What lines of the data below hold "r²SCAN"? Show them.

(Stored items from a collection)
──────────

Simulation summary

According to HISS, interstitial oxygen in amorphous InGaZnO4 (site forming a peroxide in charge state 0, one O bonded to Ga (1.91 Å) and In (2.13 Å), the other to two In (2.19 and 2.33 Å)) (remark: a learned potential made the glass; not checked against measurements, and a related check on crystals missed; a single hole may be bound too weakly; one site in one model; includes a lasting rearrangement of the glass) has a transition level below conduction band (-1/-2) of 1.84 eV and a transition level above valence band (-1/-2) of 1.62 eV.

At the HSE06 (relaxed in HSE06) level, interstitial O in amorphous In-Ga-Zn oxide (In:Ga:Zn = 1:1:2) (at a site where it rests at charge 0 as a peroxide ion, with O bonded to Zn at 1.98 Å, In at 2.30 Å, In at 2.33 Å, and O bonded to Zn at 2.05 Å, Zn at 2.30 Å) (remark: a learned potential made the glass; not checked against measurements, and a related check on crystals missed; one site in one model) shows a transition level below conduction band (0/-1) of 1.13 eV, a transition level below conduction band (-1/-2) of 1.60 eV, a transition level above valence band (0/-2) of 1.10 eV, a transition level above valence band (0/-1) of 1.33 eV and a transition level above valence band (-1/-2) of 0.87 eV.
DFT results

compound & space group & case & functional & volume [Å³/atom] \\
\hline
MgZrF6 & P4/mmm, tetragonal & +1.6% (001) biaxial strain & PBE0 & 17.3 \\
Mg2CoPN4 & I-42m, tetragonal & - & MACE-MPA-0 (machine-learned potential) & 11.0 \\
DFT results

Compound	Symmetry	Theory	V/N [Å^3/atom]
ordered LaCuAl₂.₅Ga₀.₅	Amm2	MACE-MPA-0 (machine-learned potential)	19.7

formula & space group & case & theory & remark & result & experiment \\
\hline
ScPdF6 & P-1 & - & DFT (r2SCAN) & doubtful & lattice parameter b 5.121 Å & - \\
MgPtCuIn & F$\bar{4}$3m & - & PET-OMAD-S (machine-learned potential) & - & ΔH$_f$ -0.40 eV atom⁻¹ & - \\
ordered Sn$_{0.8}$Ge$_{0.2}$Se & I4 & - & hybrid DFT (HSE06) & - & ΔH$_f$ -0.34 eV atom⁻¹ & - \\
HfTaNb & Imma & - & hybrid DFT (HSE06) & without LO-TO splitting & highest Γ-point phonon frequency 254 cm^-1 & - \\
MgFeF6 & R-3 & +2.4% biaxial strain in the (0001) plane, other dimensions held & OFR2 & - & magnetization M 0.50 Bohr magnetons per atom & - \\
BaCaAg$_2$Zn$_2$ & P$\bar{3}$m1 & - & optB88-vdW & - & ΔH$_f$ -0.35 eV atom⁻¹ & - \\
CaTiIr$_2$ & P4/mmm & - & DFT-PBEsol & - & density of states within about 0.2 eV of the Fermi energy 0.392 states/eV per atom; VRH shear modulus G 69.74 GPa; isotropic Young's modulus in the Voigt–Reuss–Hill (VRH) scheme 181.0 GPa; elastic stiffness coefficient c$_{11}$ 266.2 GPa; elastic stiffness coefficient c$_{12}$ 88.03 GPa; elastic stiffness coefficient c$_{13}$ 100.7 GPa & - \\
CuNiCo4 & F-43m & - & DFT (LDA) & - & magnetization M 1.21 Bohr magnetons per atom & - \\
MgGe$_2$ & R$\bar{3}$m & - & vdW-DF2 & - & density of states within about 0.2 eV of the Fermi energy 0.277 states/eV per atom; ⟨v$_F$⟩ 7.272 10⁵ m/s & - \\
Ta$_3$NbW$_2$Mo$_2$ & Pmm2 & - & DFT-PBEsol & - & volume 16.4 Å^3/atom & - \\
L21 MnFe2Ga & Fm-3m & - & DFT (r2SCAN) & not the ground state & density ρ 7.907 g/cc; mean NN distance 2.526 Å; lattice parameter a 5.834 Å; mean bond length between the Fe site and its 8 nearest neighbours 2.526 Å & - \\
chalcopyrite zinc tin arsenide & - & - & optPBE-vdW & - & volume 26.7 Å^3/atom & volume 25.04 Å³/atom (diffraction) \\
{"formula": "Al5Y4La", "sg": "P4/mmm", "case": "V_Y^{0} (site 2 of 2), supercell size: 40 atoms, reference: pure elements", "xc": "MACE-MPA-0 (machine-learned potential)", "E_f [eV]": 2.14}
{"formula": "Cr2SrBa2O8", "sg": "R3m", "case": "V_Cr^{0} (site 2 of 2), supercell size: 26 atoms, reference: pure elements", "xc": "DFT (r2SCAN)", "E_f [eV]": 12.13}
{"formula": "GaAu3Sr2", "sg": "Pmm2", "case": "V_Au^{0} (next to 1 Au and 2 Ga), supercell size: 24 atoms, reference: pure elements", "xc": "DFT (r2SCAN)", "E_f [eV]": 1.47}
{"formula": "Cu3TiS4", "sg": "I-42m", "case": "V_Cu^{0} (site 2 of 2), supercell size: 32 atoms, reference: pure elements", "xc": "hybrid DFT (HSE06)", "remark": "doubtful: it includes the strain energy of another functional's geometry", "E_f [eV]": 2.00}
{"formula": "Hf3Si2", "sg": "P4/mbm", "case": "Hf_i^{0}, in the hafnium-rich limit, using a cell of 30 atoms", "xc": "r²SCAN+SOC", "remark": "doubtful: it includes the strain energy of another functional's geometry", "E_f [eV]": 5.99}
{"formula": "Ga3NiSc3Si2", "sg": "P31m", "case": "Ga_Si^{0}, supercell size: 27 atoms, reference: pure elements", "xc": "DFT (LDA)", "remark": "doubtful: it includes the strain energy of another functional's geometry", "E_f [eV]": -0.05}
{"formula": "Ga2AgNaS4", "sg": "I-4", "case": "S_Ag^{0}, supercell size: 32 atoms, reference: pure elements", "xc": "MACE-MPA-0 (machine-learned potential)", "E_f [eV]": 1.60}
{"formula": "ordered PbS0.2Te0.8", "sg": "C2/m", "case": "V_Pb^{0} (site 2 of 3), supercell size: 30 atoms, reference: pure elements", "xc": "DFT (PBEsol)", "E_f [eV]": 2.04}
{"formula": "CrScMgS4", "sg": "Imma", "case": "Sc_Mg^{0}, supercell size: 28 atoms, reference: pure elements", "xc": "DFT (r2SCAN)", "E_f [eV]": -0.49}
{"formula": "AlNbO4", "sg": "P2/c", "case": "neutral O vacancy (next to 2 Al and 1 Nb), 48-atom cell, from the pure elements", "xc": "DFT (PBEsol)", "E_f [eV]": 5.94}
{"formula": "Mo3VS6Se2", "sg": "Cm", "case": "neutral S vacancy (site 6 of 6), 24-atom cell, from the pure elements", "xc": "HSE06+D3(BJ)", "remark": "doubtful: it includes the strain energy of another functional's geometry", "E_f [eV]": 3.29}
{"formula": "RuNiLaGe2", "sg": "I-4m2", "case": "Ru_Ge^{0}, supercell size: 25 atoms, reference: pure elements", "xc": "PET-OMAD-S (machine-learned potential)", "E_f [eV]": 1.93}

Q: What does PBEsol ΔSCF on r²SCAN+rVV10 geometries give for a surface O atom (bonded to Si, and to Mo of the adsorbate; 0.5 Å below the adsorbate-free surface's top heavy atom) beside the adsorbed product of the step O-Mo(NtBu)2(NMe2)* + NH3 → O-Mo(NtBu)2(NH2)* + HNMe2 (earlier: Mo(NtBu)2(NMe2)2 binds at O-H and loses NMe2 as HNMe2) on α-cristobalite SiO2(101) with 4.9 single silanols per nm² (coverage 0.61 per nm²) (remark: its lab check passed, but had no case like this; the product may have lower forms)?
A: The O 1s binding energy (referenced to the vacuum level of the adsorbate-free surface, calibrated to one measured line) is 536.78 eV and the O 1s CLS relative to the substrate component is -1.17 eV.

──────────

## Exercise solution
{"formula": "Hf3Si2", "sg": "P4/mbm", "case": "Hf_i^{0}, in the hafnium-rich limit, using a cell of 30 atoms", "xc": "r²SCAN+SOC", "remark": "doubtful: it includes the strain energy of another functional's geometry", "E_f [eV]": 5.99}
Q: What does PBEsol ΔSCF on r²SCAN+rVV10 geometries give for a surface O atom (bonded to Si, and to Mo of the adsorbate; 0.5 Å below the adsorbate-free surface's top heavy atom) beside the adsorbed product of the step O-Mo(NtBu)2(NMe2)* + NH3 → O-Mo(NtBu)2(NH2)* + HNMe2 (earlier: Mo(NtBu)2(NMe2)2 binds at O-H and loses NMe2 as HNMe2) on α-cristobalite SiO2(101) with 4.9 single silanols per nm² (coverage 0.61 per nm²) (remark: its lab check passed, but had no case like this; the product may have lower forms)?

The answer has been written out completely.